Today marks 50 years since the passing of German-American philosopher Hannah Arendt, whose analyses of totalitarian regimes provided an exact portrait of politics and ideology in the 20th century and beyond. Their ways of thinking and acting were examined in rich and vivid detail, especially in works such as The Origins of Totalitarianism, The Human Condition, On Violence, What Is Politics, and Eichmann in Jerusalem.
After the 1971 publication of the US Department of War’s secret documents on the Vietnam War, known as the Pentagon Papers, Arendt turned her attention to the functions and uses of falsehood. Those papers had exposed the lies of the Lyndon Johnson administration. She observed that secrets—what diplomatic language terms the hidden workings of power, its puzzles and deceits, as well as deliberate distortion and sheer fabrication—had been present throughout history.
Truth had never constituted a political virtue. For this reason, Arendt held that viewing politics through a truth-centred lens places us outside history. On this basis, she urged us to view politics from the perspective of falsehood, which, in political affairs, is considered a legitimate means.
Falsehood is a familiar tool in the hands of rulers and a recognised device among diplomats. In this sense, it has always been regarded as permissible.
A reality subordinated to ideology
In the 20th century, falsehood underwent a transformation in its very nature. According to Arendt, it had previously concerned only those who had not sought to deceive the entire world. It aimed only to alter partial events. It had consisted of scattered holes in the fabric of facts. It had not amounted to a distortion capable of transforming the entire context within which events occur.

With the emergence of totalitarian regimes, however, falsehood expanded in scope. Reality as a whole became wrapped in propaganda and subordinated to, and moulded by, ideology. Anything that refused such subordination was set aside and eliminated. In contrast to the limited falsehood once practised by diplomatic channels, which took into account confidentiality and the nuances of deception, falsehood was enacted openly before all, even in relation to events whose factual nature was scarcely hidden from anyone.

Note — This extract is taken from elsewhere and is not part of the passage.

DFT results

MgCd(AsO4)F in C2/c / r²SCAN / electron DOS mass m_de: 0.36 m_0 / N_C (300 K): 5.5e+18 cm⁻³ / CB1–CB2 separation: 2.72 eV / m_h*: 6.8 m_0 / DOS effective mass m*_DOS (holes): 8.3 m_0 / effective density of states in the valence band at room temperature: 6e+20 cm⁻³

Among the transformations that falsehood underwent was the use of truth itself. Arendt pointed to what she described as a distinctly Machiavellian technique mastered by Adolf Hitler. He would state the truth, knowing that anyone unfamiliar with the hidden meanings or codes behind his words would dismiss them as unbelievable or irrelevant. This amounted to a conspiracy conducted in broad daylight. Arendt often considered this to be the clearest expression of the falsehood that defines our age—telling the truth in a way that deceives people who assume they do not need to question or distrust it.
She believed this contemporary form of falsehood transcended individual and moral domains. It was collective and political, leaving its imprint on history. Modernity may be linked to this radical transformation of the nature of falsehood, especially political falsehood, for it no longer functions as a cover concealing truth. It has become a final obliteration of reality and a practical destruction of its original documents and records.
Falsehood thus ceased to be the concealment of truth. It became the eradication of truth. It ceased to be a historical ruse. It became a ruse practised upon history. Perhaps the most widespread mechanism of falsehood in this regard is the turning of history into myth; the extraction of an event from its circumstances so that it becomes an endlessly repeated beginning, a memory that continually revives and persists.

‘Legitimate’ falsehoods
Arendt went further than merely describing how totalitarian regimes falsified facts, implanted falsehoods, and contrived to outwit history. She spoke of the lies regarded as necessary and legitimate instruments in the service of political actors, regardless of the systems within which they operate. Such lies enable these actors to interpret events in accordance with the dictates of the moment and the demands of circumstance.
Falsehood can afflict democracies, too. Even in what is termed the ‘free world’, entire nations can be steered by a web of deception. In this respect, it is essential to note the role of the media, and both official and unofficial propaganda, in colouring historical events to suit need and circumstance, opening the way for comprehensive falsehood. It is a danger born of the modern management of facts—a danger applicable to democratic systems as much as to totalitarian ones.